**TASK GOAL:**
Write out, word for word, every line in the data below from the one containing "When an isolated sheet of bismuth" to the one containing "When an isolated sheet of ordered", both of them included.

**INFORMATION:**

First-principles data

We ran r²SCAN+rVV10 on Rb2CuAsSe4 (Fddd) and found that its signed distance to the hull of all other phases (positive above) is 39 meV per atom.
We ran r²SCAN+rVV10 on LuBiCl6 (Amm2) and found that its signed distance to the hull of all other phases (positive above) is 14 meV per atom.
We ran r2SCAN on CaMgRhH5 (P4/nmm) and found that its signed distance to the hull of all other phases (positive above) is -1 meV per atom.
We ran r2SCAN on Gd2GaGe2 (P4/mbm) and found that its signed distance to the hull of all other phases (positive above) is 49 meV per atom and its total DOS at the Fermi energy is 0.47 per eV per atom.
We ran HSE06 on Na2SiN2 (Ibam) and found that its signed distance to the hull of all other phases (positive above) is 13 meV per atom.
When RbCuO (Cmcm) is calculated with r2SCAN, the signed distance to the hull of all other phases (positive above) is 6 meV per atom.
We ran r²SCAN+U on Li3NiMn2F12 (I41md) and found that its signed distance to the hull of all other phases (positive above) is 23 meV per atom.
When CsLi2Ba2MgF9 (P63/mmc) is calculated with r2SCAN, the signed distance to the hull of all other phases (positive above) is 26 meV per atom.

First-principles data

[LDA] monoclinic zirconium(IV) oxide: E − E_fluorite = -29.98 meV atom⁻¹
First-principles data

bare amorphous InGaZnO4, surface Ga atom (bonded to H and 3 O; 1.9 Å below the adsorbate-free surface's top heavy atom) beside reacted SiH(NMe2)3 (split into C6H18N3Si (on O and Zn) and H (on Ga)), coverage 0.86 per nm² by HSE06 ΔSCF on r2SCAN+rVV10 geometries (remark: its lab check passed, but had no case like this; one small patch, and a learned potential made the glass; other products may be lower) → binding energy offset of the gallium 2p3/2 photoemission peak from the substrate's own peak -0.22 eV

[HSEsol] orthorhombic indium monosulfide: volume = 24 Å³ per atom [expt.: volume 23.29 Å³/atom (diffraction)]
[r²SCAN] (10-10)-oriented trigonal Sr-Pd-Sn compound Sr2PdSn6 surface (P-3m1, #164): surface energy = 0.4 J/m²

tetragonal Pd$_2$InO$_4$ [I4$_1$/a] / r²SCAN / Im ε$_{inter}$ at ħω = 0.5 eV 2.1 / Im ε$_{inter}$ at ħω = 0.75 eV 2.1 / Im ε$_{inter}$ at ħω = 1 eV 2.5 / Im ε$_{inter}$ at ħω = 1.25 eV 3.0 / Im ε$_{inter}$ at ħω = 1.5 eV 3.4 / Im ε$_{inter}$ at ħω = 2 eV 2.9
Hf4NbC4 [I4/m] / r²SCAN / magnitude of C$_Q$(Nb) 158 MHz / highest nuclear quadrupole resonance frequency of niobium 26.4 MHz / V$_{zz}$(C) -0.93 ×10²¹ V/m² / η of the EFG at C 0.17
CoBO3 [P-1] / r²SCAN+U / nearest-neighbour B–O distance 1.36 angstrom / nearest-neighbour Co–O distance 1.76 angstrom
NaLiAg2Cl4 [Pmn21] / r²SCAN+rVV10 / m*$_h$,a 0.41 m_e / m$_h$* along c 1.5 m_e / effective hole mass parallel to b 1.5 m_e
monoclinic SrZn$_2$Ge$_2$ [C2/m] / r²SCAN / real permittivity ε′ at 633 nm 6.8 / imaginary part of the dielectric function at 633 nm 28
Cs3NpBr6 [P21/c] / r²SCAN+rVV10 / Np magnetic moment 3.76 μB
rhombohedral PbTiF$_6$ [R-3m] / HSE / theoretical electronic band gap 6.01 eV
monoclinic RbCaCdCl$_5$ [C2/c] / r²SCAN + SOC / valence-band spin-splitting energy 0.00 meV / valence-band spin-splitting strength α$_v$ 0.00 eV Å / spin splitting of the conduction band 0.00 meV / conduction-band spin-splitting coefficient α 0.00 eV Å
## mercury neptunium oxide (HgNpO4) [Cmmm, #65]
r2SCAN+U results
energy of formation: -2.07 eV/atom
When Co_{i} in rhodium tungsten oxide Rh2WO6 (P42/mnm) is calculated with r²SCAN, the effective volume of one added cobalt atom is 12.1 Å3.

We ran r²SCAN on the strontium iron oxide Sr3Fe2O5 (Immm) and found that its shear elastic modulus is 61 GPa and its Young's modulus is 154 GPa.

K2AgAsCl6 in R-3 by r2SCAN+rVV10 shifted to the HSE06 gap => computed E_onset − Eg 0.92 eV, direct absorption onset at α = 10 μm⁻¹ 3.39 eV, linear absorption coefficient (direct transitions, 589 nm) 0.00 per μm, theoretical maximum power conversion efficiency of a 0.5 μm thick solar cell from direct absorption 1.3 %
We ran HSE03 on an isolated sheet of molybdenum trioxide and found that its ionization energy is 9.42 eV.
When a sheet of Bi3SbSe6 (+2% uniaxial strain in its plane, at right angles to a shortest lattice vector) is calculated with PBEsol, the ionization energy is 5.75 eV.
When an isolated sheet of GST124 (+4% uniaxial strain along a shortest lattice vector, other dimensions held) is calculated with PBE (remark: doubtful), the ionization energy is 4.68 eV.
When a sheet of CrFeBr6 is calculated with HSE06 (remark: not the ground state; doubtful), the ionization energy is 7.43 eV.
When an isolated sheet of bismuth sulfide (on the lattice of Bi2Se3) is calculated with HSE06@PBE, the ionization energy is 6.92 eV.
When an isolated sheet of SnBiSbSe4 is calculated with r²SCAN (remark: doubtful), the ionization energy is 5.69 eV.
When an isolated sheet of ordered Bi2Te0.5Se2.5 is calculated with r²SCAN (remark: doubtful), the ionization energy is 6.13 eV.
We ran LDA on an isolated sheet of molybdenum diselenide (+2.4% uniaxial strain in its plane, at right angles to a shortest lattice vector) and found that its ionization energy is 5.45 eV.
We ran revPBE on a sheet of GeS and found that its ionization energy is 5.04 eV.
We ran r²SCAN on a sheet of WTe2 (+2% biaxial strain in its plane) and found that its ionization energy is 4.97 eV.
We ran SCAN on an isolated sheet of gallium selenide (+1.5% biaxial strain in its plane) and found that its ionization energy is 5.97 eV.
We ran rev-vdW-DF2 on a sheet of Hf2TiS3Se3 (+2% biaxial strain in its plane) and found that its ionization energy is 5.99 eV.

r2SCAN+U predicts that SrLa<sub>2</sub>Mn<sub>2</sub>O<sub>7</sub> [#139] has a spin polarisation of current of 100 %.

DFT (r2SCAN) predicts that Na<sub>4</sub>Np<sub>3</sub>TiS<sub>8</sub> [#166] has a spin polarisation of current of 100 %.

r2SCAN+U gives Sr6Mn2RuO12 [C2/m] a spin polarisation of current of 100 %.

r2SCAN+rVV10 predicts that Pu<sub>2</sub>Br<sub>5</sub> [#11] has a spin polarisation of current of 100 %.

r2SCAN+U gives NiSbO<sub>4</sub> [#109] a spin polarisation of current of 100 %.

r2SCAN+U predicts that Ag<sub>2</sub>NiF<sub>6</sub> [#136] has a spin polarisation of current of 100 %.

r2SCAN+U predicts that BaLa2Mn2O7 [I4/mmm] has a spin polarisation of current of 100 %.

r2SCAN+rVV10 gives Tl<sub>3</sub>AgU<sub>2</sub>Te<sub>6</sub> [#12] a spin polarisation of current of 100 %.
Simulation summary

Task: estimate the rev-vdW-DF2 result for a 2D sheet of monoclinic ordered GeS0.5Se0.5 (space group P21/m, #11) (2 monolayers).
Answer: energy of cleavage 0.53 J/m²

Task: estimate the r2SCAN result for In on the Al site (site 2 of 3) in tetragonal Ru8CuAl7 (space group I4/mmm, #139) (1/14 substitution).
Answer: DOS within ~0.4 eV of EF 0.806 states/eV per atom

Task: estimate the PBE result for Al on the Si site (site 2 of 3) in trigonal WSiC2 (space group P3m1, #156) (1/12 substitution).
Answer: DOS within ~0.4 eV of EF 0.354 states/eV per atom

Task: estimate the PBE+D3(BJ) result for a neutral H interstitial in trigonal HfZrTi2S8 (space group P3m1, #156) (simulation box of 36 atoms).
Answer: max. displacement of host atoms 0.194 Å

Task: estimate the PBEsol result for a (001)-oriented film of MoFe2B4 (thickness ≈ 12 Å, V substituted for the outermost Fe).
Answer: WF 3.77 eV

Task: estimate the PBEsol result for a rhombohedral ScInO3(11-20) slab (space group R3c, #161) (5.4 Å thin film).
Answer: valence band maximum below the vacuum level 6.56 eV

Task: estimate the PBEsol result for a trigonal GeSi2(11-20) slab (space group P3m1, #156) (d_slab = 3.9 Å, hydrogen termination) (remark: doubtful: it includes the strain energy of another functional's geometry).
Answer: surface energy γ relative to the bulk crystal and gas-phase H2 0.125 J/m²

Q: What does vdW-DF2 give for orthorhombic ordered Si0.5Ge0.5 (space group Pmma, #51) (remark: doubtful: it includes the strain energy of another functional's geometry)?
A: The formation enthalpy is 0.07 eV/atom.

Task: estimate the PBE result for the (100) surface of Ge5C (space group Imm2) (3.8 Å film).
Answer: electron affinity χ 4.04 eV

Q: What does LDA give for a neutral Ni vacancy defect in tetragonal Li2FeNiO4 (space group I-4m2, #119) (simulation box of 32 atoms)?
A: The DOS within ~0.4 eV of EF is 0.405 states/eV per atom, the spin polarization around the Fermi energy is -37.05 %, the cell spin magnetic moment is 12.84 μ_B and the maximum local spin moment is 2.645 μ_B.

Q: What does PET-OMat-S (machine-learned potential) give for monoclinic Rb2Sn4Cl5Br5 (space group Cm, #8)?
A: The θD from the mean sound velocity is 101.6 K.

Q: What does MACE-MPA-0 (machine-learned potential) give for a monoclinic NiCu4Al5(010) slab (space group Cm, #8) (4.1 Å thin film)?
A: The E_surf is 1.27 J/m².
{"formula": "interstitial hydrogen near the SiO2-on-Si0.75Ge0.25(001) interface, Si0.75Ge0.25 strained to Si", "case": "site 6.8 Å into the Si0.75Ge0.25 layer from interface 2, +1 charge state bonded to 1 Ge + 1 Si, -1 charge state bonded to 1 Si", "xc": "TASK", "remark": "one site in one model; a metastable level in HSE06; its depth differs with its charge; the same calculation in HSE06 missed its lab check", "(0/-1) charge transition level above the VBM of Si0.75Ge0.25 [eV]": 0.25}
{"formula": "O vacancy with added 2 H near the interface of HfO2/SiO2 on Si0.75Ge0.25(001) strained to Si", "case": "interface 1: top Si0.75Ge0.25(001) face/a-SiO2, site 0.1 Å into the SiO2", "xc": "TASK", "remark": "one site in one model; one charge is only metastable; the passivant doesn't stay bonded at the defect; its depth differs with its charge; the same calculation in HSE06 missed its lab check", "(+2/0) charge transition level above the VBM of Si0.75Ge0.25 [eV]": -1.78}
Simulation summary

When Sn$_{8}$Pt$_{7}$Ni [#164] is calculated with BEEF-vdW (remark: doubtful: it includes the strain energy of another functional's geometry), the ΔH$_{mix}$ relative to PtSn (P63/mmc) and NiSn (P63/mmc) is 0.761 meV per atom.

Simulation summary

With LDA, we obtain for Fe2 N1 Ni1 O1 [I4mm] a density of states within about 0.2 eV of the Fermi level of 0.890 states/eV per atom, a spin polarisation near the Fermi level of -54.16 % and a largest spin moment on one atom of 3.412 μB.
With LDA, we obtain for ordered CdS0.5Se0.5 [P4/nmm] a density of states within about 0.2 eV of the Fermi level of 0.222 states/eV per atom.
According to r2SCAN+rVV10, cubic YP(100) deposited on cubic TaN(100) has an interfacial work of separation of 1.46 J/m2, a shortest nearest-neighbor distance across the interface of 2.42 Å and a contact potential difference (CPD) of 0.929 eV. At the r2SCAN+rVV10 level, WC-type MoP(0001) deposited on hexagonal MoS2(0001) (remark: this method failed a lab check: work of separation) shows an interfacial work of separation of 2.53 J/m2. At the r2SCAN+rVV10 level, hexagonal Zn(0001) deposited on antifluorite K2Te(111) (remark: this method failed a lab check: work of separation) shows an interfacial work of separation of 0.350 J/m2. According to r2SCAN+rVV10, α-Ti3AlC2(0001) deposited on tetragonal Nb3B2(100) has an interfacial work of separation of 4.10 J/m2, a shortest nearest-neighbor distance across the interface of 2.17 Å and a contact potential difference (CPD) of 0.959 eV.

Computed values

monoclinic HfZrO₄ (space group #7), V_{O}–C_{O}, polar orthorhombic phase, Hf and Zr in alternate (001) planes, charge -1, spin 1/2, on the O site with 1 Hf and 2 Zr at a mean 2.11 Å and the O site with 2 Hf and 2 Zr at a mean 2.19 Å, about C1 symmetry, nucleus: Zr with 6 O at 2.11 to 2.23 Å, with the most spin | DD-PBE0 on HSE06 geometries (remark: this charge is never the stable one) | quadrupole coupling eQVzz/h of ⁹¹Zr -48.9 MHz | net spin on the atom (in its Voronoi cell) 0.347 electrons
monoclinic ZrO2 (space group P21/c), Cl on O's site, charge 0, spin 1/2, on the O site with 3 Zr at a mean 2.09 Å, about C1 symmetry, nucleus: Zr with 7 O at 2.06 to 2.30 Å, 5.58 Å from the atom with the most spin | DD-PBE0 on HSE06 geometries (remark: not checked against measurements) | quadrupole coupling eQVzz/h of ⁹¹Zr -25.7 MHz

amorphous InGaZnO4, In atom (neighbours O at 2.00, 2.11, 2.17, 2.24 and 2.25 Å; nearest metal Ga at 3.09 Å; 2.81 Å from the defect) at interstitial H (charge +1; as a hydroxyl; nearest metals Zn at 2.4 Å, Ga at 2.5 Å, In at 2.8 Å, In at 2.9 Å and Zn at 2.9 Å); r²SCAN ΔSCF (remark: not checked against measurements; a learned potential made the glass; includes a lasting rearrangement of the glass; without the cell's charged background, about 0.2 eV higher per unit of positive charge); In 3d core-level binding energy shift relative to the In average in the defect-free film 0.22 eV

Calculated properties

A sheet of GaS (two layers, turned 180°, S over S) was studied in MS2, where its electron affinity equals 3.84 eV.
Within HSE06 hybrid DFT, a nanosheet of Cd₂AsBr (remark: doubtful) is found to have an electron affinity of 4.22 eV.
A nanosheet of BiSbSe₂Te (bilayer, 0° twist, Se atop Se) was studied in DFT-LDA (remark: doubtful), where its electron affinity equals 5.06 eV.
A nanosheet of PtO₂ (bilayer, one layer rotated by 180°, O over deeper-lying O) was studied in GGA-PBE, where its electron affinity equals 5.44 eV.
Within PBE+D3(BJ), a nanosheet of ordered In₀.₅Ga₀.₅Se₀.₅Te₀.₅ (bilayer, one layer rotated by 180°, Se directly above In) (remark: doubtful) is found to have an electron affinity of 4.57 eV.
A sheet of GaSe (two layers, turned 180°, Se over a hollow) was studied in rev-vdW-DF2, where its electron affinity equals 4.33 eV.
A nanosheet of PtSe₂ (bilayer, 180° twist, Se on top of Se) was studied in PBE+rVV10L, where its electron affinity equals 4.55 eV.
A sheet of Tl2O (two layers, parallel, Tl over Tl) was studied in HSE06@PBE, where its electron affinity equals 4.00 eV.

1. YZrAl4 [#216]: r2SCAN reflectivity (450 nm) 56 %, reflectivity (550 nm) 60 %, reflectivity (633 nm) 60 %, reflectivity (650 nm) 59 %
2. Sc2ZrPd4Si4 [#71]: r2SCAN reflectivity (450 nm) 46 %, reflectivity (550 nm) 48 %, reflectivity (633 nm) 50 %, reflectivity (650 nm) 50 %
3. ZrCoPtIn [#216]: r2SCAN reflectivity (450 nm) 47 %, reflectivity (550 nm) 48 %, reflectivity (633 nm) 46 %, reflectivity (650 nm) 46 %
4. MgIn4Ga [#47]: r2SCAN reflectivity (450 nm) 86 %, reflectivity (550 nm) 86 %, reflectivity (633 nm) 87 %, reflectivity (650 nm) 87 %
5. MgPd2As [#63]: r2SCAN reflectivity (450 nm) 44 %, reflectivity (550 nm) 49 %, reflectivity (633 nm) 55 %, reflectivity (650 nm) 56 %
6. Zr2CoAl3 [#194]: r2SCAN reflectivity (450 nm) 50 %, reflectivity (550 nm) 53 %, reflectivity (633 nm) 52 %, reflectivity (650 nm) 52 %
7. Ba2CaAu4Ga3 [#115]: r2SCAN reflectivity (450 nm) 58 %, reflectivity (550 nm) 58 %, reflectivity (633 nm) 60 %, reflectivity (650 nm) 60 %
8. ZrFe4Al [#216]: r2SCAN reflectivity (450 nm) 50 %, reflectivity (550 nm) 57 %, reflectivity (633 nm) 57 %, reflectivity (650 nm) 56 %
9. MnCu4Au5 [P4/mmm]: r2SCAN reflectivity (450 nm) 54 %, reflectivity (550 nm) 64 %, reflectivity (633 nm) 73 %, reflectivity (650 nm) 75 %
10. Hf2NbNi [P4/mmm]: r2SCAN reflectivity (450 nm) 50 %, reflectivity (550 nm) 62 %, reflectivity (633 nm) 68 %, reflectivity (650 nm) 69 %
11. Zn3Al2 [#166]: r2SCAN reflectivity (450 nm) 89 %, reflectivity (550 nm) 87 %, reflectivity (633 nm) 84 %, reflectivity (650 nm) 83 %
12. SrCaGa2Sn2 [#194]: r2SCAN reflectivity (450 nm) 54 %, reflectivity (550 nm) 52 %, reflectivity (633 nm) 51 %, reflectivity (650 nm) 51 %
13. Fe3RhO [#221]: r2SCAN reflectivity (450 nm) 64 %, reflectivity (550 nm) 52 %, reflectivity (633 nm) 55 %, reflectivity (650 nm) 55 %
14. InGa4Al [#12]: r2SCAN reflectivity (450 nm) 76 %, reflectivity (550 nm) 76 %, reflectivity (633 nm) 77 %, reflectivity (650 nm) 77 %
15. V4GaC2As [P-6m2]: r2SCAN reflectivity (450 nm) 46 %, reflectivity (550 nm) 56 %, reflectivity (633 nm) 52 %, reflectivity (650 nm) 52 %
16. RhSn3 [#64]: r2SCAN reflectivity (450 nm) 58 %, reflectivity (550 nm) 60 %, reflectivity (633 nm) 60 %, reflectivity (650 nm) 59 %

**COMPLETED EXERCISE:**
When an isolated sheet of bismuth sulfide (on the lattice of Bi2Se3) is calculated with HSE06@PBE, the ionization energy is 6.92 eV.
When an isolated sheet of SnBiSbSe4 is calculated with r²SCAN (remark: doubtful), the ionization energy is 5.69 eV.
When an isolated sheet of ordered Bi2Te0.5Se2.5 is calculated with r²SCAN (remark: doubtful), the ionization energy is 6.13 eV.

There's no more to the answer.